Picture this: It's fall of 1980, in a tension-packed auction room. The gavel slams down for the last time: ''Sold for $170,000 to RCA.''
What's this? Were art and antiques going at bargain prices to huge recording companies? Not exactly. The RCA is the Restoration College Association of Mount Carroll, Ill., and it had just bought, well, a college. Through a lot of hard work, that college has now become the Campbell Center for Historic Preservation Studies.
It wasn't just any college -- it was Shimer, the former crown jewel that had become the main emergency of the little town. The college had been losing students over the years until it was down to about 30. Finally, it went bankrupt. What was left was a set of neat but frayed Georgian brick buildings from the turn of the century on the high ground on the way into town -- and the hard feelings of a lot of townspeople, who had relied on income from students and faculty and the 100 jobs the college had provided.
They might have been left with an empty campus and hard feelings if it hadn't been for Ralph Kennedy, a furniture restorer with big ideas. He had always wished there were better-trained people to help him in his workshop. Why not start a school that taught restoration techniques? He called Carolyn Johnson, director of the Chicago Landmarks Preservation Council.
Mr. Kennedy didn't realize what a good idea it was. ''It was nothing but a lightbulb,'' Mrs. Johnson says.
And a lightbulb whose time had come. Mrs. Johnson says there is need for a place professionals can come for a few days to brush up on their technique. There are two three-year restoration schools, one run by the Metropolitan Museum of Art in New York and one at Winterthur, a historic home in Delaware. But a workshop-type arrangement similar to what Kennedy planned had just shut down because it had no facility. And the college facility needed restoration work -- a perfect lab for the classes.
The lightbulb went on just before Labor Day and the auction was to be held Oct. 6. So Kennedy quickly formed the Restoration College Association, made up not of preservationists but of locals anxious to keep the college from becoming boarded-up. ''Go by on the highway and you're going to see this place one way or the other,'' says Robert Richardson, director of the curriculum development committee and a former Shimer College professor.
For the auction, the campus had been divided into 14 parcels; locals bid on each to keep it from being split up. It was then auctioned off as one unit and when the gavel went down on the final bid, the RCA found itself the proud owner of a college campus.

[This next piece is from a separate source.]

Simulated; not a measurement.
{"formula": "SnNb2F11", "space_group": "Ibam", "property": "plasma frequency and Fermi velocity", "method": {"name": "r²SCAN", "program": "The DFT code and BoltzTraP2 26.3.1", "known_error": "In our tests on 28 metals, its plasma frequencies missed the measured ones by 13% in the median and were mostly too high, most of all in the magnets Fe and FeSn, at 1.7 and 2.6 times the measured."}, "notes": ["BoltzTraP2 interpolated the bands from 1493 irreducible k-points. The sums over the Fermi surface are at 300 K, without spin–orbit coupling. The plasma frequency is Drude's, unscreened. All electrons are taken to have one mean free path λ, which isn't calculated. Correlations that make electrons heavier are left out.", "These are the figures of the magnetic order that is given, and can change much with that order.", "The remaining notes are on the crystal's structure and ground state.", "Without a U, r²SCAN can turn an insulating oxide or halide with moments into a metal.", "r²SCAN can give a metal moments that are too large, or that the real one lacks, and can choose the wrong order."], "caution": "Some of these results are doubtful; see the notes after them.", "structure": {"cell": {"a": 7.693, "b": 10.001, "c": 11.108}, "sites": [["Sn", "4a", 0, 0, 0.25], ["Nb", "8j", 0.1312, 0.3202, 0], ["F", "4d", 0.5, 0, 0], ["F", "8j", 0.1336, 0.7179, 0], ["F", "16k", 0.0995, 0.1922, 0.1298], ["F", "16k", 0.2452, 0.0758, 0.3792]], "relaxed_in": "r²SCAN", "starting_structure": "a calculated one from the Alexandria database"}, "values": {"plasma_frequency_eV": 0.37, "rms_fermi_velocity_1e5_m_per_s": 1.03, "resistivity_times_mean_free_path_1e-16_ohm_m2": 415, "lowest_plasma_frequency_eV": 0.11, "highest_plasma_frequency_eV": 0.56, "resistivity_times_mean_free_path_along_best_axis_1e-16_ohm_m2": 191, "resistivity_times_mean_free_path_along_worst_axis_1e-16_ohm_m2": null, "spin_polarisation_of_current_percent": 100}, "ground_state": {"method": "r²SCAN", "program": "dft", "energy_above_hull_meV_per_atom": 43, "magnetic_order": "ferromagnetic", "kind_of_order_is_decided_in_this_method": false}, "notes_on_the_results": {"notes": ["The plasma frequency is 0.56 eV along b, 0.27 along a and 0.11 along c, with a root mean square of 0.37.", "The resistivity times λ is 191 × 10⁻¹⁶ Ω m² along b, 595 along a and 3100 along c, with a harmonic mean of 415. A product of over 999 isn't given as a value, since it is only rough, and the k-mesh's noise can make it far too low.", "The mean plasma frequency is 0.37 eV for the majority spin and 0.00 eV for the minority spin, which add in squares. In these sums the two spins have 0.07 and 0.00 states per eV and atom. With one relaxation time, the current's spin polarisation is 100%, in favour of the majority spin.", "A plasma frequency under 0.2 eV may be mostly the k-mesh's noise.", "In this method it has few carriers, whose number rests on a slight overlap of the bands, so these figures are only rough.", "The remaining notes are on the crystal's structure and ground state.", "The magnetic order is undecided, since the lowest states are too close to rank with confidence."]}, "run_times": {"this_property": ["r²SCAN single point with band energies, 9 runs (28 atoms, 256 k-points, spin-polarised): from 31 s (bands at 38 k-points) to 5.0 min (bands at 1,493 k-points) on 16 vCPUs (AMD EPYC), summing to 17 min.", "BoltzTraP2, band interpolation and Boltzmann transport, 5 runs (28 atoms, 6 bands): from 3 s (38 irreducible k-points) to 10 s (1,493 irreducible k-points) on 4 vCPUs (AMD EPYC), summing to 24 s.", "Together these used 4.5 vCPU-hours."]}}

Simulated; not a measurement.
{"material": "amorphous As₂₉Se₅₃Te₁₈", "nominal_atomic_percent": {"As": 29.0, "Se": 53.0, "Te": 18.0}, "how_its_cells_were_made": "A learned potential (a NEP) cooled 6 melts of about 100 atoms (starting temperature 1200 K) at 0.7 K/ps, under 0.3 GPa, and another, PET-MAD, annealed them. VASP, in r²SCAN+rVV10 without spin, then relaxed each glass's atoms and volume at 0 K. The melts were cooled under a load, which was chosen to bring six trial glasses near their measured densities. So fast a quench leaves more disorder than a real glass has, and the composition may really crystallise or unmix.", "cell": "Number 2 of 6. One cell's values scatter about the glass's.", "atoms_in_the_cell": {"As": 30, "Se": 54, "Te": 18}, "structure": {"method": "A learned potential's quench, last relaxed in r²SCAN+rVV10 by our DFT code.", "cubic_cell_side_angstrom": 14.551, "positions_angstrom": {"As": [[9.89, 8.37, 13.47], [8.75, 13.53, 0.44], [0.15, 0.15, 7.86], [3.66, 0.49, 13.27], [13.12, 5.35, 5.43], [9.68, 5.0, 2.05], [2.46, 6.22, 2.16], [6.83, 6.83, 7.43], [9.26, 10.9, 10.65], [6.1, 8.72, 12.04], [1.22, 0.62, 1.7], [5.9, 12.12, 4.67], [11.49, 12.92, 8.34], [12.49, 4.54, 11.54], [7.19, 1.13, 12.32], [6.68, 3.5, 9.45], [11.07, 10.93, 5.4], [2.12, 3.9, 1.0], [5.5, 2.29, 0.68], [0.28, 14.2, 11.7], [14.05, 9.47, 10.65], [13.67, 6.27, 8.87], [5.49, 0.4, 7.69], [11.34, 1.0, 5.99], [2.71, 11.69, 5.86], [6.38, 11.38, 6.99], [0.14, 11.17, 7.82], [5.9, 7.2, 4.17], [13.12, 4.94, 0.81], [3.85, 8.29, 9.27]], "Se": [[4.16, 5.58, 3.71], [1.41, 9.72, 6.36], [9.31, 0.92, 1.81], [3.73, 8.18, 11.74], [14.43, 12.21, 0.21], [2.04, 1.59, 8.39], [1.26, 10.97, 10.0], [7.45, 6.67, 12.34], [12.72, 12.63, 5.57], [14.22, 4.74, 13.19], [7.42, 13.59, 7.25], [11.07, 12.48, 10.69], [8.66, 8.23, 6.59], [2.83, 2.26, 2.57], [4.05, 10.65, 4.16], [13.52, 0.62, 9.96], [10.93, 5.74, 0.08], [0.39, 6.17, 6.79], [4.42, 0.37, 5.5], [9.88, 11.32, 7.5], [6.84, 5.35, 5.33], [6.38, 3.05, 2.83], [2.83, 13.71, 0.56], [0.67, 7.36, 10.33], [10.36, 0.51, 8.11], [6.32, 13.61, 0.36], [12.17, 2.78, 1.27], [8.4, 2.14, 10.53], [8.97, 10.66, 13.06], [10.21, 3.12, 5.55], [7.28, 12.46, 10.56], [9.24, 14.42, 12.82], [4.26, 4.28, 14.53], [0.16, 4.17, 4.02], [7.56, 5.82, 1.33], [12.96, 9.63, 8.5], [4.64, 2.65, 10.41], [7.59, 10.71, 3.61], [1.82, 1.53, 12.14], [0.75, 9.55, 1.8], [14.0, 4.04, 9.73], [6.18, 8.84, 9.38], [5.64, 8.79, 0.15], [1.2, 7.86, 3.44], [2.71, 7.19, 14.53], [1.2, 13.6, 3.54], [13.53, 1.89, 6.67], [4.17, 11.71, 7.86], [5.25, 8.26, 6.29], [6.73, 2.44, 7.3], [11.08, 8.15, 11.31], [3.85, 5.88, 8.78], [10.02, 6.77, 3.7], [7.29, 3.03, 13.78]], "Te": [[2.76, 2.25, 6.08], [9.03, 6.79, 10.35], [9.58, 12.29, 3.69], [7.35, 0.8, 3.43], [12.53, 7.27, 3.67], [11.4, 2.2, 12.15], [7.82, 8.4, 1.29], [9.85, 4.35, 7.77], [0.16, 7.97, 14.42], [13.12, 0.54, 13.53], [10.72, 6.96, 7.5], [6.06, 11.83, 12.71], [12.02, 11.88, 14.04], [3.88, 13.1, 11.53], [3.98, 5.01, 11.21], [13.41, 2.07, 3.45], [11.88, 9.24, 0.47], [13.49, 12.7, 2.73]]}}, "density": {"method": "The volume that VASP's r²SCAN+rVV10 gave after the learned potential's quench.", "known_error": "It was about 4% under the measured density in 32 chalcogenide glasses and films.", "g_per_cm3": 4.75}, "thermal_conductivity": {"method": "Calculated by the harmonic theory of Allen and Feldman, in r²SCAN+rVV10 without spin, by our plane-wave PAW DFT code. That relaxed the cell's atoms again at its volume, to 0.003 eV/Å, and found its force constants by perturbation theory, at 300 eV and Γ. They were interpolated to 4×4×4 wavevectors, with the long-ranged forces of the Born charges. A mode's diffusivity sums its couplings to the others by the heat flux, and we gave that sum's delta function a Gaussian's standard deviation of 0.33 meV, which is four spacings of the lower half of the modes. The modes have Bose–Einstein statistics, and the structure is frozen at every temperature. Anharmonicity, the long free paths of sound waves, any electrons' heat and a film's interfaces are left out.", "known_error": "It usually reads low, and it failed its check on changes. For about 35 chalcogenide glasses and films at room temperature, it gave a median of about 0.75 of the measured value, and 0.6 to 1.15 for eight in ten. Most bulk selenides read about 0.7, as did Ge₂Sb₂Te₅, the best-measured film, while one laboratory's films and two Te-rich glasses mostly read high. It followed the changes among bulk Ge–Ga–Se glasses, but among like tellurides it did worse than assuming none. Other temperatures are unchecked, and many such glasses soften or crystallise below 600 K.", "cautions": ["Some of these results are doubtful; see the notes after them."], "at_300_k_w_per_m_k": 0.153, "along_x_y_and_z_at_300_k_w_per_m_k": [0.153, 0.14, 0.165], "by_temperature_w_per_m_k": {"100 K": 0.14, "150 K": 0.147, "200 K": 0.15, "250 K": 0.152, "300 K": 0.153, "400 K": 0.154, "500 K": 0.154, "600 K": 0.155}, "notes_on_the_results": {"cautions": ["In this cell, some interpolated modes away from Γ are imaginary, and are left out."]}}, "dielectric_response": {"method": "Perturbation theory in r²SCAN+rVV10 by our DFT code, on one shifted k-point, with the ions' part from the harmonic modes at Γ. One soft mode can dominate that part in a cell.", "known_error": "These weren't checked against measurements, and defect levels in a quenched cell's gap can inflate them. In 99 chalcogenide cells the electronic constant was a median 6% above that of a method in VASP, and the static one 9%. In this cell, the program warned that the k-points may be too few for this response.", "electronic_dielectric_constant": 11.0, "static_dielectric_constant": 20.4, "mean_born_charges_e": {"As": 1.86, "Se": -1.31, "Te": 0.81}}, "run_times": ["r²SCAN+rVV10 relaxation, perturbation theory with a field and Allen–Feldman sums in our DFT code (102 atoms): 1,188 s on 16 vCPUs (AMD EPYC)."]}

It was a steal at $170,000, but a barely affordable one for the town of 1,936 . Samuel J. Campbell, a local philanthropist who had been on the board of Shimer College, helped with the down payment. To prove their ability to pay the rest, the 14 townspeople guaranteed they could pay for each of the parcels. ''Then ensued the massive drive to raise the rest of the money and get these guys off the hook,'' says Kennedy. ''We did.'' Mr. Campbell gave another $90, 000, others put in $35,000, and the Campbell Center is paying for the rest.
Next, Kennedy invited leading lights from the preservation community to a conference that November. Local women from a chapter of Questers, an organization to further preservation education, lent china, silverware, candlesticks, and drapes, cleaned a dining room on campus, and cooked a banquet. Eliot Carroll, assistant architect to the Capital in Washington, D.C., said: ''I've come to Mount Carroll with great skepticism. But . . . I'm leaving with great optimism and enthusiasm.''
A curriculum committee of top preservationists was formed, and they have hired leaders in the various fields to come teach for a few days. This attracts serious students to workshops, held from May through November. The center is not for the hobbyist, says Sara Chase of the Society for the Preservation of New England Antiquities, and a curriculum committee member.
Instead, she says, it can help to ''people who majored in English and suddenly find themselves as the site administrator for the Lincoln Museum in southern Illinois . . .'' And Carolyn Johnson also expects a modest influx of owners of historic homes.